The problem we have at the moment with listed markets is that they all tend to move in the same direction, and investors globally have been looking for something that behaves a little differently. That’s really what these types of investments are seeking to achieve.

JIMMY MOYAHA: Dino, when we look at this particular private-debt offering, we have private-debt offerings in South Africa. We do have various asset managers that do this, and I’m sure Westbrooke is one of those asset managers as well. Is there a particular attractiveness around the UK?

I understand of course that markets that are more developed typically have a historical tendency to have very, very low returns. And so, when you offer them a little more than they’re used to, it becomes very attractive. But where’s the allure for a South African investor?

DINO ZUCCOLLO: I think South African investors for a long time have wanted to have a lot of their money offshore from a risk-mitigation perspective. The point you raise is very true. So we are active here in South Africa.

Maybe just to give you some comparative numbers, our private-credit offering in South Africa – which we call Westbrooke Income Plus – does, let’s call it, a 13% return in rand. Now that’s probably a 4%-odd, maybe 5% spread on a government bond. So it’s a good return. But in the UK it’s quite difficult to find something similar that gives you that level of spread over and above what you could get, for example, in cash. And so really what you’ve got to get down to is you’ve got to look at the market dynamics.

Specifically what we found in the UK is there’s just a little bit of an arbitrage, Jimmy, in terms of size.

So what we do there is we make loans to sponsors or businesses or property owners who are looking to borrow less than £20 million, which in rand is close to R500 million. So it’s a very meaningful number here in South Africa. But in the UK, unbelievably, £20 million is almost a loan that a high-net-worth [individual] would give.

What we found is that the banks are really poor at servicing anyone looking for an amount of credit of less than £20 million, especially if that loan is for a shorter duration than five years. What the banks want, if you’re looking for a small loan, is they want to write a long-duration loan so that at least they only have to do the work once.

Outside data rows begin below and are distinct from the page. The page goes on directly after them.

Surrogate-model predictions

{"formula": "polar orthorhombic HfO2", "case": "nearest-neighbor pair of a H interstitial and Na in place of one Hf atom", "xc": "ML-HSE06", "binding energy at E_F = the host's own trapped hole's level [eV]": 0.38}
{"formula": "α-Al2O3", "sg": "R-3c", "case": "Cu_i-Cu_i pair", "xc": "estimated HSE06", "remark": "shallow levels aren't counted", "E_C − ε(+5/+4) [eV]": 7.89}
{"formula": "4H-SiC", "sg": "P63mc", "case": "extra N atom between lattice sites adjacent to the Re_C substitutional defect", "xc": "ML-estimated HSE06", "remark": "shallow levels aren't counted", "0/-1 level, VBM-referenced [eV]": 3.02}
{"formula": "sinoite (Si2N2O)", "case": "complex of substitutional Se on the O sublattice and a N vacancy", "xc": "surrogate HSE06", "association energy for Se_O(0) + v_N(0) → Se_O–v_N(0) [eV]": 0.95}
{"formula": "diamond cubic Si", "case": "interstitial N atom and the Ni interstitial side by side", "xc": "estimated HSE06", "binding energy of the +1 complex [eV]": 0.76}
{"formula": "hexagonal GeO2", "case": "single H interstitial and interstitial H side by side", "xc": "surrogate HSE06", "binding energy for all-neutral constituents [eV]": 3.37}
{"formula": "wurtzite GaN", "sg": "P63mc", "case": "S on N's site next to interstitial vanadium (V, which isn't a vacancy)", "xc": "ML-predicted HSE06", "pair binding energy (positive means attraction) for S_N^+ + vanadium_i^0 + e⁻ ⇌ (S_N-vanadium_i)^0 [eV]": 0.2}
{"formula": "monoclinic Ga2O3", "case": "complex of a vacancy on the Ga sublattice and Mo substituting for Ga at nearest-neighbour separation", "xc": "estimated HSE06", "remark": "shallow levels aren't counted", "energy of the -1/-2 transition above the valence band top [eV]": 2.91}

Approximate values: calculated results with some random noise added.

When Cl on S's site next to Ta on Mo's site in 2H-MoS2 (P63/mmc) is treated with approximate HSE, the binding energy (positive if they attract) (between neutral defects) is 1.60 eV.
Evaluating the binding energy (positive if they attract) (between neutral defects) for the Fe$_{Ga}$–Li$_{i}$ center in α-GaN with approximate HSE gives about 1.1 eV.
The approximate HSE data give the binding energy (positive if they attract) (between neutral defects) for the Al$_{Hf}$–Y$_{Hf}$ center in ZrHfO$_{4}$ (Pc, alloy in an ordered configuration) (remark: the host may rearrange around Al_Hf–Y_Hf(0)) as 1.3 eV.
Applied to Se on P's site next to Sn on In's site in zinc-blende InP (F-43m), approximate HSE gives the binding energy (positive if they attract) (between neutral defects) as about -0.78 eV.
The approximate HSE prediction for the binding energy (positive if they attract) (between neutral defects) of the F$_{O}$–Y$_{Hf}$ center in o-HfO$_{2}$ (Pca2$_{1}$) is about 5.47 eV.
What does approximate HSE give for the binding energy (positive if they attract) (between neutral defects) of Si on Hf's site next to Si on Hf's site in HfSiO4 (I41/amd)? 0.7 eV.
Rough figures, taken from calculations and perturbed at random

- monoclinic HfO2, Sr in place of one Hf atom: approximate HSE06 (remark: the host may rearrange around Sr_Hf(0)) transition level above valence band (0/-2) 1.11 eV
- 4H-SiC, Al_Si-C_i pair: approximate HSE06 -1/-2 ionization level above the VBM 3.01 eV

Rough figures, taken from calculations and perturbed at random.

Approximate r2SCAN unrelaxed work of separation for crystalline Zr$_{3}$Hf deposited on amorphous Al$_{2}$O$_{3}$ (remark: a learned potential made the glass): about 3.4 J/m².
For Au$_{5}$Sn deposited on GaN(0001) (remark: this method failed its lab check), approximate r²SCAN with HSE06 band edges gives the hole barrier as 2.33 eV.
Next is the 2D heterostructure MoS$_{2}$/HfSe$_{2}$ (remark: this method failed a lab check: barrier for holes), where approximate r²SCAN+rVV10 with HSE06 band edges puts the hole barrier from the lower sheet into the upper at about 0.22 eV.
For the segregation energy from the bulk for B substituting for Si in the amorphous Ti$_{0.50}$(Si,Ge)0.50 contact film on Si$_{0.5}$Ge$_{0.5}$ (site 4 with 3 Ti, 1 Ge and 2 Si neighbors, wide sample 9), the approximate HSE06+SOC value is about -0.7 eV.
For the 2D heterostructure MgAl$_{2}$Se$_{4}$/GeS (remark: this method failed a lab check: barrier for holes), the hole barrier from the lower sheet into the upper at the approximate r²SCAN+rVV10 with HSE06 band edges level of theory is about -0.3 eV.
Here the unrelaxed work of separation for crystalline HfN deposited on amorphous Al$_{2}$O$_{3}$, interfacial oxygen 4.5 nm⁻² (remark: a learned potential made the glass) is given by approximate r2SCAN as 5.21 J/m².
Estimated electron barrier for YPt$_{3}$ deposited on Ge(110) (remark: this method failed its lab check) (approximate r²SCAN with HSE06 band edges): 0.43 eV.
Based on approximate HSE06, the transition level above valence band (0/-1) for the complex formed by a vacant Se site and N on the Se site (Va$_\text{Se}$–N$_\text{Se}$) in 2H-Se$_{2}$W is estimated at about 1.40 eV.
Question: For the 2D heterostructure WS$_{2}$/HfS$_{3}$, what is the electron barrier from the lower sheet into the upper in approximate r²SCAN+rVV10 with HSE06 band edges? Answer: 0.93 eV.
The hole barrier from the first layer into the second that approximate HSE06+SOC assigns to In$_{0.375}$Al$_{0.625}$P/In$_{0.0625}$Ga$_{0.9375}$As on a (001) GaAs$_{0.375}$P$_{0.625}$ substrate is -1.2 eV.
The short answer is that the approximate HSE06 transition level above valence band (+1/-1) for the complex formed by a vacant O site and Y on the Hf site (Va$_\text{O}$–Y$_\text{Hf}$) in hafnon (HfO$_{4}$Si) is 3.7 eV.
The approximate r2SCAN value of the activation energy of diffusion for migration of the Zr$_\text{Cu}$–Va$_\text{Cu}$ pair in fcc Cu is about 2.28 eV.
At the approximate r²SCAN with HSE06 band edges level, the hole barrier for crystalline V$_{3}$NbC$_{4}$ deposited on amorphous Al$_{2}$O$_{3}$, interfacial oxygen 2 nm⁻² (remark: a learned potential made the glass; doubtful) is 3.25 eV.
If approximate r2SCAN is used for Bi in place of Ge or Si at the interface of Ge on Si(110) (1.59×10¹⁴ per cm²), the resulting segregation energy (from the interior of Si) is about 0.01 eV.
In this work, the unrelaxed work of separation for IrPt deposited on amorphous SiO$_{2}$ (remark: a learned potential made the glass) at the approximate r2SCAN level is about 0.4 J/m².
If approximate r2SCAN is used for O on the N site (O$_\text{N}$) in β-N$_{4}$Si$_{3}$ (remark: the host may rearrange around O_N(-1)), the resulting metastable transition level above valence band (0/-1) is 3.5 eV.
At the approximate HSE06 level, the metastable transition level below conduction band (-6/-7) for Ta on Hf's site next to interstitial O in HfZrO4 (Pc, an ordered alloy) (remark: the host may rearrange around Ta_Hf–O_i(-7); Ta_Hf–O_i(-7) may not be converged; some electrons of Ta_Hf–O_i(-7) may be the host's own) is 0.09 eV.
Estimates for ideal, clean interfaces

ML-estimated r²SCAN+rVV10 predicts that the PdTe(10-10)/Sr₂SnS₄(100) interface (remark: this method failed a lab check: work of separation) has a work of interfacial separation of 0.36 J m⁻².

ML-estimated r²SCAN+rVV10 gives the ZrIr₃(110)/HfRu(110) interface a work of interfacial separation of 5.16 J m⁻².

ML-estimated r²SCAN+rVV10 predicts that the Ti₂GaN(10-10)/CuTe(001) interface has a work of interfacial separation of 0.78 J m⁻².

ML-estimated r²SCAN+rVV10 gives C2/m TaTe2(20-1) on Pm-3m Fe4N(111) a work of interfacial separation of 1.69 J m⁻².

ML-estimated r²SCAN+rVV10 predicts that the tungsten carbide-type TaN(10−10)–K(110) interface (remark: this method has passed no lab check, and failed one on pairs that react) has a work of separation (WoS) of 1.19 J m⁻².

ML-estimated r²SCAN+rVV10 predicts that Im-3m W(100) on Pnma PtGe(001) has a work of interfacial separation of 4.3 J m⁻².

ML-estimated r²SCAN+rVV10 predicts that the CuBS₂(110)/GeS(100) interface has a work of interfacial separation of 0.38 J m⁻².

ML-estimated r²SCAN+rVV10 gives the Ca(100)/body-centered cubic W(111) interface a work of interfacial separation of 2.51 J m⁻².

ML-estimated r²SCAN+rVV10 predicts that the LaRh(010)/Y₃Ge₅(011) interface has a work of interfacial separation of 2.23 J m⁻².

ML-estimated r²SCAN+rVV10 gives I-42d CdSnP2(101) on F-43m CuI(110) a work of interfacial separation of 0.6 J m⁻².

ML-estimated r²SCAN+rVV10 gives the Ag₃Sn(001)/Y₃Ge₅(010) interface a work of interfacial separation of 1.41 J m⁻².

ML-estimated r²SCAN+rVV10 predicts that the Pt₂Si₃(0001)/Pb(100) interface has a work of interfacial separation of 1.56 J m⁻².

ML-estimated r²SCAN+rVV10 gives P-4m2 InGaSb2(100) [zincblende (110)] on R-3m AgInO2(01-12) a work of interfacial separation of 0.67 J m⁻².

ML-estimated r²SCAN+rVV10 gives the Pd₃Sn(111)/SrZn₂P₂(0001) interface (remark: this method failed a lab check: work of separation) a work of interfacial separation of 1.45 J m⁻².

ML-estimated r²SCAN+rVV10 gives the Cr₃C₂(001)/CoF₂(100) interface (remark: this method failed a lab check: work of separation) a work of interfacial separation of 1.73 J m⁻².

ML-estimated r²SCAN+rVV10 gives the Zr(0001)/MoSe₂(0001) interface (remark: this method failed a lab check: work of separation) a work of interfacial separation of 2.28 J m⁻².

ML-estimated r²SCAN+rVV10 gives the LuMg(110)/Rh₂O₃(100) interface (remark: this method failed a lab check: work of separation) a work of interfacial separation of 4.95 J m⁻².

ML-estimated r²SCAN+rVV10 predicts that the Co₂B(110)/hexagonal YSi₂(10-10) interface has a work of interfacial separation of 4.46 J m⁻².

ML-estimated r²SCAN+rVV10 predicts that the Ti(0001)/Sc₂O₂S(0001) interface (remark: this method failed a lab check: work of separation) has a work of interfacial separation of 2.3 J m⁻².

ML-estimated r²SCAN+rVV10 gives P42/mnm GeO2(110) on Pm-3m KTaO3(110) a work of interfacial separation of 0.61 J m⁻².

ML-estimated r²SCAN+rVV10 predicts that the SrHCl(001)/SrCaSi(001) interface has a work of interfacial separation of 0.42 J m⁻².

ML-estimated r²SCAN+rVV10 gives the MnPt(001)/SrMg(100) interface a work of interfacial separation of 2.96 J m⁻².

ML-estimated r²SCAN+rVV10 gives the GdSb(100)/Cu₂HgGeS₄(001) interface (remark: this method failed a lab check: work of separation) a work of interfacial separation of 1.02 J m⁻².

ML-estimated r²SCAN+rVV10 gives the Ca-terminated CaSnO₃(010)–Li(110) interface (remark: this method failed a lab check: a work of adhesion's change between two substrates) a work of separation (WoS) of 1.13 J m⁻².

I suppose the reason that we’ve chosen the UK is that there are a lot of deals available.

It’s a market that South Africans are very comfortable to access and quite familiar with.

It’s a place where a lot of South Africans want to be invested, but they’re really struggling to find market beta returns. And certainly, with a seven-year track record of success, we’ve been able to find and carve out a niche for ourselves as a business that our investors have found quite appealing of late.

JIMMY MOYAHA: It’s going to be interesting to see how all of this shapes up when listed instruments start to be affected by things like elections.

But we’re going to have to leave it at that. Dino, thanks so much for the insights and for the time. Dino Zuccollo, head of Investor Solutions at Westbrooke Alternative Asset Management, discussed the company’s latest UK private-debt opportunities and the milestones they’re achieving on that.